I think I’m too old to hold down all my job titles here at the house. I’m chief cook and bottle washer. I’m the laundry person. I’m the cleaning lady. I’m the personal shopper. I’m the accountant. I’m the pet’s groomer and care taker. Those are just for starters at our house. Then I help mom at her house with these things. How in the world am I supposed to do everything I need to do while I promote my book and write more?
I need a personal assistant and an agent! Ok, maybe not the personal assistant, that would drive me crazy. Maybe I need a maid? I think I could deal with someone cleaning my house for me. Probably not doing my laundry because I’m sort of a control freak over laundry. I don’t like my things, except for towels and sheets coming out of the dryer completely dry. Something I could never teach my darling husband. His dryer needs only one setting, BAKED! And if he doesn’t get them out of the dryer when it stops its cycle he bakes the items more. That’s his idea of ironing.

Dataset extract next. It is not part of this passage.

At the optB88-vdW//rev-vdW-DF2 level, the reaction Mo(N(CH3)2)* → Mo* + N(CH3)2* on Mo(110) precovered with 10.7 O per nm² (periodic surface cell of 1.12 square nanometres) (remark: the same calculation in rev-vdW-DF2 missed its lab check on clean surfaces' barriers; the layer has a lower arrangement that the search missed; the barrier may be too high, as the path starts above the reactants' lowest state; the layer rearranges into a higher form than its reference, and a lower one may exist) shows a reverse activation barrier from the separately adsorbed products of 1.17 eV and an energy of the transition state less that on the clean surface, both relative to the gas of 1.32 eV. At the r2SCAN-D4//ωB97X-D3(BJ) level, the gas-phase dissociation GaH3(NH3) → GaH3 + NH3 (remark: not checked against measurements) shows a bond dissociation energy at 0 K of 0.89 eV. According to HSE06 hybrid DFT, a Sn monovacancy in rutile tin(IV) oxide (charge -2, spin 1, about Ci symmetry, nucleus: Sn with 6 O at 1.96 to 2.10 Å, 3.83 Å from the atom with the most spin, mean of 2 alike) (remark: this charge is never the stable one; the isotropic part lacks core polarization) has an isotropic ¹¹⁹Sn hyperfine coupling a of 7.55 MHz and an axial ¹¹⁹Sn hyperfine coupling b (A∥ = a + 2b) of -0.24 MHz. At the r2SCAN-D4//ωB97X-D3(BJ) level, Cl⁻ formation from gas-phase PbCl by electron attachment with loss of atomic Pb (remark: not checked against measurements; an atom's spin-orbit lowering may be too small) shows a thermochemical threshold energy at 0 K of -0.21 eV. At the PBE0-D3(BJ) level, the gas-phase reaction Ti(NMe2)3(OSiH3) → Ti(NMe2)3 + OSiH3 shows a Ti-O distance to the leaving ligand in the reactant of 1.843 Å, a total Wiberg-Mayer bond order to the leaving ligand of 0.78, a relaxed force constant of the bond that breaks of 318 N/m, a Bader charge on the leaving ligand in the reactant of -0.69 e and an electronic dissociation energy to unrelaxed fragments of 555 kJ/mol. At the DD-RSH-CAM level, a Pb dopant on a W site in 2H-tungsten(IV) selenide shows a distance from the Pb atom to its nearest neighbour, Se (charge +1) of 2.70 Å, a displacement of the Pb atom from the lattice site (charge +1) of 0.10 Å, a distance from the Pb atom to its nearest neighbour, Se (charge 0) of 2.70 Å, a displacement of the Pb atom from the lattice site (charge 0) of 0.08 Å, a distance from the Pb atom to its nearest neighbour, Se (charge -1) of 2.68 Å and a displacement of the Pb atom from the lattice site (charge -1) of 0.18 Å. According to r2SCAN+rVV10, an orthorhombic (Pca2_1) Hf0.5Zr0.5O2(001) ferroelectric capacitor with Mo(110) electrodes at zero bias (8 cation planes thick, ordered alloy, bcc Mo strained to fit the film, abrupt single-domain model, polarization counted from cubic fluorite, with 1/6 O removed for each outermost cation at its top interface, polarized toward the top interface, at the interface that the polarization points away from) (remark: not checked against measurements) has an areal density of contacts from the film's O to the electrode's Mo of 18.9 per nm², a shortest length of contacts from the film's O to the electrode's Mo of 2.07 Å, a mean length of contacts from the film's O to the electrode's Mo of 2.18 Å, an areal density of contacts from the film's Zr to the electrode's Mo of 13.9 per nm², a shortest length of contacts from the film's Zr to the electrode's Mo of 2.94 Å and a mean length of contacts from the film's Zr to the electrode's Mo of 3.41 Å. According to optB88-vdW//r2SCAN+rVV10, the reaction O-H* + HfCp2Cl2 → O-Hf(C5H5)Cl2* + CpH (HfCp2Cl2 = dichlorobis(cyclopentadienyl)hafnium) at a full inhibitor layer of acetylacetone (enol) (bound by Hacac + OH* → C5H7O2* + H2O; 3.3 per nm²) on amorphous HfO2 with 6.7 OH per nm² (1.19 nm² cell) (remark: not checked against measurements; from a constrained structure, not a true saddle; one patch of a glass that a learned potential made) has a transition-state energy (relative to the separated reactants) of 3.09 eV, an activation barrier (from the adsorbed state) of 4.02 eV and a shift of the transition-state energy by the inhibitor (inhibited less uninhibited surface, each at its best site) of 3.82 eV. At the r2SCAN meta-GGA level, amorphous Zr2Al2O7 with one added Li atom (q = 0, cell-to-cell mean) (remark: not checked against measurements; a learned potential made the glass; a lower path may be missing; charge or spin leaves the guest in some cells) shows a barrier to migrate 10 Å from its lowest site of 1.95 eV. According to rev-vdW-DF2, the band of the scissor of NH2 bonded to Si (6 modes per cell) at the reacting site before the step N-MoF5* + N2H4 → N-MoF4(NHNH2)* + HF (earlier: MoF6 binds at N-H and loses F as HF; one surface proton had also moved) on β-Si3N4(0001) with 6.0 NH2 and 6.0 NH per nm² (1.5 nm² cell) (remark: such values missed their lab check in r2SCAN+rVV10) has a harmonic wavenumber (intensity-weighted mean) of 1501 cm-1. At the rev-vdW-DF2 level, the reaction W(CH3)2* → W(CH3)* + CH3* on Si-terminated tetragonal WSi2(112) (remark: this method puts whole depositions too far uphill) shows a reaction energy (each species adsorbed separately) of -0.57 eV. According to RPBE//rev-vdW-DF2, the dissociation step *CH2C(O)O → *CH2 + *CO2 on the (0001) facet of Ru (remark: not checked against measurements) has a reaction energy (each species adsorbed separately) of 0.34 eV. At the ωB97M-V//ωB97X-D3(BJ) level, the gas-phase dissociative ionization e⁻ + n-C5H12 → CH3CH2CH2CH2CH2 + H⁺ + 2 e⁻ (parent molecule: pentane) shows a thermochemical threshold energy at 0 K of 17.75 eV. At the PBE0-D3(BJ) level, the gas-phase reaction BCl(OH)2 → BCl(OH) + OH (remark: not checked against measurements) shows a bond dissociation enthalpy at 298 K of 597.8 kJ/mol and a reaction entropy at 298 K and 1 bar of 169 J/(mol K). According to r2SCAN-D4/SMD//B3LYP-D4, Ta–O bond cleavage in TaO(OH)2-OTaO(OH)2 (a cluster model of Ta2O5) by H2O2 in aqueous solution with the reagent's O–O bond left intact (explicit solvation by 3 further H2O, 1 mol dm⁻³ etchant, mechanism in which the metal first coordinates the new ligand) (remark: this method missed its lab check; in ωB97M-V/SMD it lies below a neighboring minimum, so is no barrier from that side; includes the metal's uptake of water; the metal may hold too few waters; forms with a further bridge, which can be much lower, were left out) has a Gibbs energy of the second transition state relative to the separated reactants (H transfer, 25 °C) of -69.7 kJ/mol. At the HISS level, a regular Si-O bond near the interface of SiO2 on Si0.75Ge0.25(001) strained to Si (0.6 Å into the Si0.75Ge0.25 from interface 1, total charge 0, reaction: Si-O + H2O → Si-OH + H-O) (remark: one path at one site in one model; the products have a lower arrangement; not checked against measurements) shows an energy of the final state relative to the neutral site alone and H2O in the gas of 1.51 eV. According to scalar-relativistic r2SCAN, the isolated neutral La–Tl diatomic system (Φ = V/VC, with VC the bare-nucleus Coulomb repulsion, lowest electronic state found) (remark: not checked against measurements; r2SCAN's free La atom has a configuration that isn't the lowest in CCSD(T); lacks spin-orbit coupling, which matters here) has a screening function (1.2 Å apart) of 0.00281, a screening function (1.3 Å apart) of 0.00204, a screening function (1.4 Å apart) of 0.00151, a screening function (1.5 Å apart) of 0.00111, a screening function (1.6 Å apart) of 0.000825 and a screening function (1.8 Å apart) of 0.000440. At the rev-vdW-DF2 level, NO precursor or reactant on an unpassivated cubic TaN (100) surface, distorted (molecular adsorption, coverage 0.65 nm⁻²) (remark: the same calculation in r2SCAN+rVV10 missed its lab check; the thin slab distorts; the surface is metastable, as it has a lower form; a bond of the surface opens) shows an adsorption energy (negative if bound) of -3.03 eV. At the G0W0@r2SCAN + r2SCAN relaxation energies level, a B interstitial in HfSiO4 (hafnium(IV) silicate) (I4_1/amd) (remark: a lower state may be missing; a charge may not be stable; the host's gap may be too narrow; not converged with the cell's size; not checked against measurements) shows a transition level above valence band (-1/-2) of 6.52 eV and a transition level above valence band (-2/-3) of 6.33 eV. At the ωB97M-V/C-PCM//B3LYP-D4 level, the aqueous cleavage of the Si-F bond of SiF3-F by H3PO4 (3 further explicit waters, etchant at 1 mol/L, associative path) (remark: this method missed its lab check) shows a Gibbs energy of the reactant complex relative to the separated reactants (25 °C) of 36.7 kJ/mol, a Gibbs energy of the first transition state relative to the separated reactants (Si-O forms and H transfer, 25 °C) of 46.0 kJ/mol, a Gibbs energy of the first intermediate relative to the separated reactants (adduct, 25 °C) of 0.0 kJ/mol, a Gibbs energy of the second transition state relative to the separated reactants (Si-O forms, 25 °C) of 12.5 kJ/mol, a Gibbs energy of the second intermediate relative to the separated reactants (adduct, 25 °C) of -17.5 kJ/mol and a Gibbs energy of the third transition state relative to the separated reactants (Si-F breaks and H transfer, 25 °C) of 38.3 kJ/mol. According to LAK ΔSCF on r2SCAN geometries, an O atom (neighbours Zn at 1.97 Å (which has 4 O), Zn at 2.01 Å (3 O), Zn at 2.03 Å (4 O), In at 2.17 Å (6 O); 3.1 Å from the defect) at an O vacancy (charge 0; the missing O was bonded to 1 Ga and 2 Zn; nearest metals Ga at 1.5 Å, Zn at 1.6 Å, Zn at 2.0 Å, Zn at 3.5 Å and Zn at 3.6 Å) in amorphous 1:1:2 indium-gallium-zinc oxide (remark: not checked against measurements; a learned potential made the glass) has a core-level O 1s binding-energy shift (relative to its element's mean in the defect-free film) of -0.23 eV. At the scalar-relativistic CCSD(T) level, an isolated pair of neutral Be and Lu atoms (lowest electronic state found, relative to the separate atoms) (remark: not checked against measurements) shows an interaction energy (2.4 Å apart) of -0.272 eV. According to HSE06 hybrid DFT, W on In's site with added H near the interface of amorphous HfO2 on amorphous In3GaZn2O8 (1.3 Å into the amorphous In3GaZn2O8 from interface 1) (remark: one site in one model) has a net spin moment (charge state +1) of 1 μB and a largest Hirshfeld spin of one atom, on W (charge state +1) of 0.75 μB. According to rev-vdW-DF2//r2SCAN+rVV10, the etch step (*Ge)2SiF2 + F2(g) → (*Ge)SiF3 + *GeF (F2 breaking the Si-Ge back bond; once the site has reacted with 1 F2; Ge in place of three of the site's Si neighbours) on Si(100)-(2×1):F with one F on each dimer atom (in-plane supercell area: 1.18 nm2) (remark: not checked against measurements) has a reaction energy (from the separated reactants to the product, at the best site found) of -6.81 eV. According to r2SCAN+rVV10//rev-vdW-DF2, adsorbed CNC(CH3)NC on Ni(111) (remark: the same calculation in rev-vdW-DF2 missed its lab check) has a formation energy (against CH4(g), NH3(g) and H2(g)) of 5.89 eV. According to rev-vdW-DF2, an ordered monolayer of the phosphonic acid C11H25O3P (R-PO(OH)2 → RPO3H* + ½ H2, R = undecyl) on clean W(110) (molecular coverage 3.54 nm⁻², 1 per periodic cell) has a number of gauche bonds in the tails of 0 per cell, a mean number of bonds to the surface of 2 per molecule and a mean bond length from the molecule's O to the surface's W of 2.14 Å. According to r2SCAN + spin-orbit coupling + Boltzmann transport with a constant mean free path, Nb2Te3 (C2/m) (r2SCAN-optimized geometry with lattice parameters b < c < a) (remark: the same calculation in r2SCAN missed its lab check; without dispersion, so weakly bound layers or chains may lie too far apart; the mean Hall coefficient's sign depends on the scattering that is assumed; so anisotropic that a polycrystal's value can lie far from the mean) has an ordinary weak-field Hall coefficient at 295 K (negative if electron-like) (averaged over directions) of 6.56 ×10⁻¹⁰ m³/C. According to RPBE, a regular In–O bond near the a-SiO2/a-InGaZnO4 interface (model 2) (0.4 Å into the amorphous SiO2 from interface 1, total charge 0, reaction: In-O + H2O → In-OH + H-O) (remark: one path at one site in one model; the bonds that change differ from those named; an end point may not be fully relaxed; not checked against measurements) has an energy of the transition state relative to the neutral site alone and H2O in the gas of 2.42 eV. According to DD-r2SCAN, a Ti dopant on an Al site in wurtzite aluminium nitride (most stable geometry for each charge state) (remark: not checked against measurements) has a lowest principal value of the elastic dipole (positive if it expands the crystal) (charge -1, Fermi level at the valence band top) of 0.3 eV, a middle principal value of the elastic dipole (positive if it expands the crystal) (charge -1, Fermi level at the valence band top) of 17.1 eV and a highest principal value of the elastic dipole (positive if it expands the crystal) (charge -1, Fermi level at the valence band top) of 17.1 eV. At the r2SCAN-D4//PBE0-D3(BJ) level, the gas-phase reaction P(SiH3)Cl2 → PCl2 + SiH3 shows a bond dissociation enthalpy at 298 K of 231.4 kJ/mol. At the r2SCAN with HSE06 band edges + a polaron self-interaction correction level, Li on Ga's site in ZnInGaO4 (R3m) (with the pure elements as reservoirs) (remark: not checked against measurements) shows a formation energy with Fermi level in mid gap of 3.32 eV and a most stable charge with Fermi level in mid gap of -1 e. At the B2GP-PLYP-D3(BJ)//ωB97X-D3(BJ) level, the gas-phase dissociative ionization e⁻ + BMe2(OCH2CF3) → BMe(OCH2CF3)⁺ + CH3 + 2 e⁻ (remark: not checked against measurements) shows a thermochemical threshold energy at 0 K of 10.40 eV.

OK, I have this figured out. I just need an agent, someone to get my book out there and enough sales that someone wants to print it big time. Then I could solve all of this myself. Ah, the dreams of a new author. That dream of someone loving your writing and wanting the whole world to read you newest book. It does happen. Every new author wants it to happen to them. It’s not the money! It’s the wanting people to love your work enough they want to talk to you about it.
I’m a lucky woman and have had so many of my dreams come true that if one more doesn’t, it’s no big deal. On the other hand, another dream coming true, would be wonderful. in the mean time, I will keep working hard and dreaming the dream.